Quickstart Walkthrough¶
File: examples/quickstart.py
This example demonstrates the basics of DRLS: creating a Spark-on-Ray session, running queries, creating Iceberg tables, and converting between Spark DataFrames and Ray Datasets.
Full Source¶
"""DRLS Quickstart — Spark-on-Ray with Iceberg.
Run:
pip install drls
python examples/quickstart.py
"""
import ray
import drls
ray.init()
# Start a Spark-on-Ray cluster with a local Iceberg catalog
spark = drls.init_spark(
app_name="quickstart",
num_executors=2,
executor_cores=1,
executor_memory="512M",
iceberg_catalog="hadoop",
iceberg_warehouse="/tmp/drls-warehouse",
)
# Basic Spark operations work as normal
df = spark.range(100).toDF("id")
df = df.withColumn("doubled", df["id"] * 2)
print(f"Row count: {df.count()}") # 100
# Create an Iceberg table
spark.sql("CREATE DATABASE IF NOT EXISTS drls.demo")
spark.sql("""
CREATE TABLE IF NOT EXISTS drls.demo.numbers (
id BIGINT,
doubled BIGINT
) USING iceberg
""")
df.writeTo("drls.demo.numbers").overwritePartitions()
# Query it back
result = spark.table("drls.demo.numbers")
print(f"Iceberg table count: {result.count()}") # 100
result.show(5)
# Convert Spark DataFrame to Ray Dataset
ray_ds = drls.spark_dataframe_to_ray_dataset(df)
print(f"Ray Dataset count: {ray_ds.count()}") # 100
# Convert back
df2 = drls.ray_dataset_to_spark_dataframe(spark, ray_ds)
print(f"Round-trip count: {df2.count()}") # 100
# Cleanup
drls.stop_spark()
ray.shutdown()
print("Quickstart complete!")
Step-by-Step¶
Initialize Ray and Spark¶
ray.init()
spark = drls.init_spark(
app_name="quickstart",
num_executors=2,
executor_cores=1,
executor_memory="512M",
iceberg_catalog="hadoop",
iceberg_warehouse="/tmp/drls-warehouse",
)
init_spark() launches Spark executors as Ray actors.

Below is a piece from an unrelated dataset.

At the ML-r2SCAN meta-GGA level, V₃Co₂Pt₃ (space group #47) shows a cohesive energy with SOC of 5.21 eV atom⁻¹. At the ML-r2SCAN meta-GGA level, La₁₂Ru₆Bi (space group #204) shows a cohesive energy with SOC of 4.82 eV atom⁻¹. At the ML-r2SCAN meta-GGA level, CaY₂Mg₃Ir₂Pt (space group #38) shows a cohesive energy with SOC of 4.41 eV atom⁻¹. At the ML-r2SCAN meta-GGA level, Y₃CuZn₃ (space group #12) shows a cohesive energy with SOC of 3.28 eV atom⁻¹. According to ML-r2SCAN meta-GGA, TiRuPd (space group Cmcm) has a cohesive energy with SOC of 5.46 eV atom⁻¹. At the ML-r2SCAN meta-GGA level, Ca₄PbO₅ (space group #79) shows a cohesive energy with SOC of 5.21 eV atom⁻¹. At the ML-r2SCAN meta-GGA level, YAg₂Ni (space group #14) shows a cohesive energy with SOC of 3.87 eV atom⁻¹. According to ML-r2SCAN meta-GGA, Y₂H₂TeSe (space group #164) has a cohesive energy with SOC of 4.38 eV atom⁻¹. At the ML-r2SCAN+rVV10 level, Zr₉Sc₃Bi₄Sb₈ (space group #189) shows a cohesive energy with SOC of 4.73 eV atom⁻¹. According to ML-r2SCAN meta-GGA, Cs₃CdHg₂F₉ (space group #164) has a cohesive energy with SOC of 3.19 eV atom⁻¹. According to ML-r2SCAN meta-GGA, Zr6PdSn2 (space group P-62m) has a cohesive energy with SOC of 5.40 eV atom⁻¹. According to ML-r2SCAN meta-GGA, CoPtCu₂ (space group #119) has a cohesive energy with SOC of 4.48 eV atom⁻¹. At the ML-r2SCAN meta-GGA level, SiSnBiPt5Rh3 (space group Amm2) shows a cohesive energy with SOC of 4.97 eV atom⁻¹. At the ML-r2SCAN meta-GGA level, Ta₄NbMo₃ (space group #47) shows a cohesive energy with SOC of 6.86 eV atom⁻¹. According to ML-r2SCAN meta-GGA, Ba₈Te₃Ge₄₃ (space group #155) has a cohesive energy with SOC of 3.70 eV atom⁻¹. According to ML-r2SCAN meta-GGA, Mg₆Fe₂Au (space group #164) has a cohesive energy with SOC of 2.57 eV atom⁻¹.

The iceberg_catalog and iceberg_warehouse parameters configure a local Hadoop Iceberg catalog.
Create and Query Data¶
df = spark.range(100).toDF("id")
df = df.withColumn("doubled", df["id"] * 2)
print(f"Row count: {df.count()}") # 100
Standard PySpark operations work as expected — the Spark executors run inside Ray.
Create an Iceberg Table¶
spark.sql("CREATE DATABASE IF NOT EXISTS drls.demo")
spark.sql("""
CREATE TABLE IF NOT EXISTS drls.demo.numbers (
id BIGINT, doubled BIGINT
) USING iceberg
""")
df.writeTo("drls.demo.numbers").overwritePartitions()
The drls prefix is the catalog name configured in init_spark().
Convert Between Runtimes¶
# Spark → Ray
ray_ds = drls.spark_dataframe_to_ray_dataset(df)
print(f"Ray Dataset count: {ray_ds.count()}") # 100
# Ray → Spark
df2 = drls.ray_dataset_to_spark_dataframe(spark, ray_ds)
print(f"Round-trip count: {df2.count()}") # 100
These conversions use Arrow for efficient zero-copy transfer when possible.
Cleanup¶
Always call stop_spark() before ray.shutdown() to cleanly release Spark resources.